The Biloxi City Council voted unanimously on Aug. 26 to deny a zoning map amendment that would have reclassified part of 8275 West Oak Lawn Road from residential estate restricted to community business. Council member Mister Shoemaker moved to deny the application; Mister Tisdale seconded the motion, and the council approved the denial unanimously.
Neighbors and nearby residents filled the council chamber to oppose the change. Sean Cross, a property owner who said he lives at 11469 Road 537, told the council he had submitted a survey and photos showing a decades‑old, man‑made drainage course that crosses the applicant’s parcel and extends onto his land. “That drainage…originates on this property,” Cross said, arguing the water “drains into the wetlands, into the marsh across our land.”

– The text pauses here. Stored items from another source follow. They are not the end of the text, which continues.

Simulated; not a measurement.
{"formula": "CsRb2IrH6", "space_group": "Fm-3m", "property": "spin–orbit splittings at the band edges", "method": {"name": "r²SCAN with spin–orbit coupling", "program": "dft", "known_error": "In our tests on 11 semiconductors with no atom heavier than tellurium, r²SCAN's split-off energies were typically 5% under the measured ones (in Carrier and Wei, arXiv:cond-mat/0403409), while its gaps are usually too narrow, and its spin splittings have had only one test against measurement (Sakano et al., arXiv:1205.3005)."}, "notes": ["The bands, and so the gap, were made self-consistent with spin–orbit coupling, with no atom moved.", "The crystal has an inversion, which with time reversal keeps every level twofold, so no band's spins are split.", "The remaining notes are on the crystal's structure and ground state.", "The gap in r²SCAN is typically 20 to 30% too narrow, by our tests.", "With spin–orbit coupling a gap in r²SCAN is usually too narrow, so it needn't be nearer the real one than the gap without."], "values": {"r²SCAN_gap_without_the_coupling_eV": 3.78, "r²SCAN_gap_with_the_coupling_eV": 3.4, "valence_top_at": "Γ", "conduction_bottom_at": "X", "valence_split_off_energy_eV": 0.61, "valence_spin_splitting_meV": 0, "valence_spin_splitting_coefficient_α_eV_Å": 0, "conduction_spin_splitting_meV": 0, "conduction_spin_splitting_coefficient_α_eV_Å": 0}, "structure": {"cell": {"a": 8.871}, "sites": [["Cs", "4a", 0, 0, 0], ["Rb", "8c", 0.25, 0.25, 0.25], ["Ir", "4b", 0.5, 0.5, 0.5], ["H", "24e", 0.3117, 0, 0]], "relaxed_in": "r²SCAN", "starting_structure": "a calculated one from the Alexandria database"}, "ground_state": {"method": "r²SCAN", "program": "dft", "energy_above_hull_meV_per_atom": 16, "magnetic_order": "none"}, "notes_on_the_results": {"notes": ["Without the coupling, the valence edge at W has three levels within 70 meV. With it, the second pair of levels there lies 603 meV lower than the first, and the third 624 meV lower. That fits one threefold level which the crystal field has split, with a split-off energy of 611 meV, though the levels' orbitals weren't examined. The coupling has the reverse of its sign in p orbitals, so papers often give this energy a minus sign.", "Without the coupling, the conduction edge isn't a threefold level that lies clear of the other bands, so it gets no split-off energy."]}, "run_times": {"this_property": ["r²SCAN+SOC single point with band energies (10 atoms, 4×4×4 k-mesh, with a search for the band edges over many further k-points): 6 s on 16 vCPUs (Intel Xeon)."]}}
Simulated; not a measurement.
{"formula": "InRh3O6", "space_group": "Cmmm", "property": "magnetic ground state among collinear orders", "method": {"name": "r²SCAN", "program": "dft", "known_error": "On oxides and halides that come out as metals without a U in our tests, it told rightly whether a magnet has a net moment or is an antiferromagnet in 25 of 44, and gave moments to 32 of 38 that have no magnetic order. Its competing phases and elements may have used one too. Put on one zero, their energies agreed within 0.13 meV per atom in nine of ten, but about one magnetic run in fifty ended in another state."}, "notes": ["The moments are spins alone, and a site's is that within a sphere whose radius is about 0.4 of its atom's shortest bond. That holds only a third to three quarters of a 4d or 5d ion's spin.", "A label such as Rh1 counts that element's sites, in the structure's order.", "Without a U, r²SCAN can turn an insulating oxide or halide with moments into a metal.", "r²SCAN can give a metal moments that are too large, or that the real one lacks, and can choose the wrong order."], "caution": "Some of these results are doubtful; see the notes after them.", "structure": {"cell": {"a": 7.108, "b": 10.045, "c": 3.16}, "sites": [["In", "2a", 0, 0, 0], ["Rh", "2b", 0.5, 0, 0], ["Rh", "4f", 0.25, 0.25, 0.5], ["O", "4j", 0, 0.1511, 0.5], ["O", "8p", 0.2019, 0.3697, 0]], "relaxed_in": "r²SCAN", "starting_structure": "a calculated one from the Alexandria database"}, "values": {"magnetic_order": "antiferromagnetic", "kind_of_order_is_decided_in_this_method": true, "net_moment_μB_per_formula_unit": 0.0, "site_moments_μB": {"Rh1": [0.62, -0.62], "Rh2": [0.05, -0.05, 0.0], "O2": [0.04, -0.04]}, "list_of_orders": [{"order": "the ground state's order (spins opposed in half of the Rh1–Rh1 pairs at 3.16 Å and half at 6.15 Å)", "energy_meV_per_magnetic_atom": -5.0}, {"order": "spins opposed in half of the Rh1–Rh1 pairs at 3.16 Å and none at 6.15 Å", "energy_meV_per_magnetic_atom": -0.1}, {"order": "parallel spins", "energy_meV_per_magnetic_atom": 0}, {"order": "spins opposed in half of the Rh1–Rh1 pairs at 3.16 Å and all at 6.15 Å", "energy_meV_per_magnetic_atom": 2.9}, {"order": "spins opposed in all of the Rh1–Rh1 pairs at 3.16 Å and all at 6.15 Å", "energy_meV_per_magnetic_atom": 7.9}]}, "ground_state": {"method": "r²SCAN", "program": "dft", "energy_above_hull_meV_per_atom": 9}, "notes_on_the_results": {"notes": ["By their coarse meshes of k-points, the list's energies can be several meV off.", "Spins are opposed in half of the Rh1–Rh1 pairs at 3.16 Å.", "This is the lowest state found from 14 collinear starts. The list's distances and energies, per magnetic atom, are from rougher runs with fewer k-points, on the structure relaxed from parallel spins. With the two compared states relaxed and with the full k-points, this state lies 4.9 meV per magnetic atom below parallel spins. The list leaves out further states, from +5.9 up. The atoms that count as magnetic here are 1/3 of the Rh.", "The ground state leaves out spin–orbit coupling, which is strong on Rh, and can change or remove the moments, and with them the order and any gap."]}}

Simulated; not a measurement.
{"formula": "AgC4NH3I", "space_group": "P-1", "property": "band gap", "method": {"name": "HSE06, without phonons or spin–orbit coupling, but for the values that name the coupling", "program": "dft", "known_error": "In our tests on 80 compounds of Cu or Ag, HSE06 missed the measured gap by 0.35 eV on average, and was usually too narrow."}, "notes": ["The change that spin–orbit coupling makes to the gap is from HSE06 made self-consistent with it.", "Coordinates of k are in the reciprocal axes of the conventional cell."], "structure": {"cell": {"a": 4.575, "b": 7.51, "c": 9.353, "alpha": 65.8, "beta": 75.42, "gamma": 78.36}, "sites": [["Ag", "2i", 0.2134, 0.333, 0.0481], ["C", "2i", 0.0077, 0.9244, 0.5763], ["C", "2i", 0.2577, 0.7776, 0.5905], ["C", "2i", 0.4413, 0.9403, 0.3106], ["C", "2i", 0.4732, 0.7851, 0.4571], ["N", "2i", 0.2117, 0.0808, 0.2935], ["H", "2i", 0.2758, 0.6625, 0.7065], ["H", "2i", 0.3308, 0.3245, 0.5376], ["H", "2i", 0.3869, 0.0498, 0.7956], ["I", "2i", 0.185, 0.6751, 0.134]], "relaxed_in": "r²SCAN+rVV10", "starting_structure": "a calculated one from the Open Quantum Materials Database"}, "values": {"band_gap_eV": 2.58, "gap_type": "indirect", "valence_top_at": "zone-boundary point k = (0, 0, 0.5)", "conduction_bottom_at": "zone-boundary point k = (0.5, 0, 0)", "least_direct_gap_eV": 2.85, "least_direct_gap_at": "zone-boundary point k = (0, 0, 0.5)", "band_gap_with_spin_orbit_eV": 2.43, "least_direct_gap_with_spin_orbit_eV": 2.7}, "measured": ["Measured: optical gap 2.92 eV (powder, diffuse reflectance)."], "ground_state": {"method": "r²SCAN+rVV10", "program": "dft", "energy_above_hull_meV_per_atom": 202, "band_gap_eV": 1.77, "band_gap_with_spin_orbit_eV": 1.66, "magnetic_order": "none"}, "run_times": {"this_property": ["HSE06 single point with band energies, 2 runs (20 atoms): 14 s (16 k-points, bands at 1 k-point) and 28 s (45 k-points, bands at 7 k-points) on 16 vCPUs (AMD EPYC).", "HSE06+SOC single point with band energies (20 atoms, 16 k-points, bands at 1 k-point): 83 s on 16 vCPUs (AMD EPYC).", "Together these used 33 vCPU-minutes."]}}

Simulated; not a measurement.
{"formula": "UFeB4", "space_group": "Pbam", "property": "Bader charges", "method": {"name": "r²SCAN, with Bader's analysis of the density", "program": "our DFT code", "known_error": "In our tests on over 100 crystals, our DFT code's and VASP's mean charges of an element differed by 0.01 e in the median, and by about 0.3 e at most, in perchlorates, where our DFT code's match a calculation with all the electrons."}, "notes": ["A Bader charge is not an oxidation state: in a salt it's usually smaller, and in an alloy it also counts how the atoms share the space.", "Our own script averages the atoms' charges, and gives any maximum of the density on a bond between two like atoms of a non-metal or metalloid to those atoms.", "Electrons between the atoms, as in an electride, count as an atom's unless the density has a maximum there.", "The values leave out spin–orbit coupling.", "The remaining notes are on the crystal's structure and ground state.", "A partly filled 5f shell has several states in r²SCAN, and a calculation can end in one that is up to 0.1 eV per atom above the lowest, with another gap and another ranking of the magnetic orders. In our tests, r²SCAN's volumes for metals with moments on uranium ran from 4% too small to 7% too large.", "DFT can miss strong correlation in the 5f bands of uranium, so the real states at the Fermi level may be quite different.", "r²SCAN can give a metal moments that are too large, or that the real one lacks, and can choose the wrong order."], "caution": "The crystal's structure or ground state is in some doubt; see the notes after the results.", "values": {"mean_charges_e": {"U": 1.7, "Fe": 0.44, "B": -0.53}, "mean_basin_volumes_Å3": {"U": 16.3, "Fe": 9.5, "B": 7.9}}, "structure": {"cell": {"a": 5.886, "b": 11.409, "c": 3.419}, "sites": [["U", "4g", 0.1261, 0.1504, 0], ["Fe", "4g", 0.1319, 0.4115, 0], ["B", "4h", 0.0258, 0.691, 0.5], ["B", "4h", 0.113, 0.5459, 0.5], ["B", "4h", 0.1369, 0.9663, 0.5], ["B", "4h", 0.2176, 0.814, 0.5]], "relaxed_in": "r²SCAN", "starting_structure": "a calculated one from the Materials Project"}, "ground_state": {"method": "r²SCAN", "program": "our DFT code", "energy_above_hull_meV_per_atom": 0, "magnetic_order": "ferromagnetic", "kind_of_order_is_decided_in_this_method": false}, "notes_on_the_results": {"notes": ["The remaining notes are on the crystal's structure and ground state.", "The ground state's moments on uranium are the spins alone, without the orbital moments that spin–orbit coupling brings. The real moments on uranium, and their order, may be quite different, and in many such metals they vanish.", "The magnetic order is undecided, since the lowest states are too close to rank with confidence."]}, "run_times": {"this_property": ["Our DFT code, r²SCAN single point with Bader charges (24 atoms, 360 k-points, spin-polarised): 1.8 min on 16 vCPUs (AMD EPYC)."]}}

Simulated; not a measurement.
{"formula": "La2PdGe2", "space_group": "C2/m", "property": "electric field gradients and quadrupole couplings", "method": {"name": "r²SCAN", "program": "our DFT code", "known_error": "In our tests on 74 crystals, 83 quadrupole couplings of various elements lay typically 10% from the measured ones, and within 25% four times in five, though small ones can be far off."}, "notes": ["The gradients are for atoms at rest. Vzz is the tensor's principal value of largest size. A coupling is the size of eQVzz/h, for the isotope's tabulated quadrupole moment Q (Stone, IAEA, INDC(NDS)-0833, 2021). A site's number counts its element's sites in the structure's order.", "The gradient at Pd is what is left of large parts that cancel. In our repeats of gradients over 0.3 × 10²¹ V/m² that passed our other checks, our DFT code's and VASP's sizes differed by over a quarter at 3 of 36 sites of Pd and 12 of 55 of Pt."], "caution": "Some of these results are doubtful; see the notes after them.", "values": {"sites": {"La1": {"Vzz_1e21_V_per_m2": -7.89, "asymmetry": 0.04, "Vzz_axis": "towards a neighbouring Ge", "isotope": "139La", "quadrupole_coupling_size_MHz": 39.3, "highest_NQR_line_MHz": 8.42}, "La2": {"Vzz_1e21_V_per_m2": -5.33, "asymmetry": 0.77, "Vzz_axis": "at 44° to its shortest bond (to Pd)", "isotope": "139La", "quadrupole_coupling_size_MHz": 26.6, "highest_NQR_line_MHz": 5.33}, "Pd": {"Vzz_1e21_V_per_m2": 17.2, "asymmetry": 0.01, "isotope": "105Pd", "quadrupole_coupling_size_MHz": 274, "highest_NQR_line_MHz": 82.3}, "Ge1": {"Vzz_1e21_V_per_m2": 5.89, "asymmetry": 0.49, "isotope": "73Ge", "quadrupole_coupling_size_MHz": 27.9, "highest_NQR_line_MHz": 4.56}, "Ge2": {"Vzz_1e21_V_per_m2": 11.7, "asymmetry": 0.02, "isotope": "73Ge", "quadrupole_coupling_size_MHz": 55.4, "highest_NQR_line_MHz": 9.24}}}, "structure": {"cell": {"a": 11.152, "b": 4.422, "c": 11.366, "beta": 117.81}, "sites": [["La", "4i", 0.0905, 0, 0.3934], ["La", "4i", 0.2948, 0, 0.8565], ["Pd", "4i", 0.4305, 0, 0.1854], ["Ge", "4i", 0.0304, 0, 0.9078], ["Ge", "4i", 0.3787, 0, 0.3903]], "relaxed_in": "r²SCAN", "starting_structure": "a calculated one from the Alexandria database"}, "ground_state": {"method": "r²SCAN", "program": "our DFT code", "energy_above_hull_meV_per_atom": 5, "magnetic_order": "none"}, "notes_on_the_results": {"notes": ["At Pd, Ge1 and Ge2, a coarser mesh of k-points may change the gradient by up to a quarter, or by 0.04 × 10²¹ V/m² where it is small."]}, "run_times": {"this_property": ["Our DFT code, r²SCAN single point with electric field gradients, 2 runs (10 atoms): 33 s (960 k-points) and 56 s (1,680 k-points) on 16 vCPUs (AMD EPYC)."]}}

Cross also cited testimony to the planning commission that the developer would bring in up to six feet of fill on the roughly three‑acre site and translated that into truckloads: “For every foot that we increase vertically with fill, we are looking at 4,840 cubic yards of fill…If we go to 6 feet high, we are looking at a staggering number of 29,000 cubic feet of fill. Okay? That’s 1,500 dump trucks,” he said, urging the council to consider the effect on stormwater and storm surge patterns.
Council members who spoke in support of denial emphasized neighborhood character and repeated drainage concerns raised at the planning commission. Mister Shoemaker told colleagues that he had received “dozens and dozens of calls and messages” from neighbors opposed to the proposal and said those concerns weighed on his vote. Mister Tisdale said the planning commission record indicated “no substantive change in the character of the neighborhood” and noted existing commercial zoning north of the interstate but residential estate restricted zoning south of it.
The planning commission had previously recommended denial of the application; council members referenced that recommendation during debate. The council’s vote to deny was read as unanimous.
The denial means the parcels will remain in their current residential estate restricted classification unless a future applicant returns with a different proposal. The council did not direct staff to pursue any follow‑up study or mitigation plan as part of this vote.
Proper names and locations referenced in public comment and debate include West Oak Lawn Road, I‑10, Shriners Boulevard and River Estate Circle. The developer and applicant were identified in the record as WC 4 (owner) with Raj Verma named as applicant at the planning commission, but the council vote was on the resolution to deny the zoning map amendment.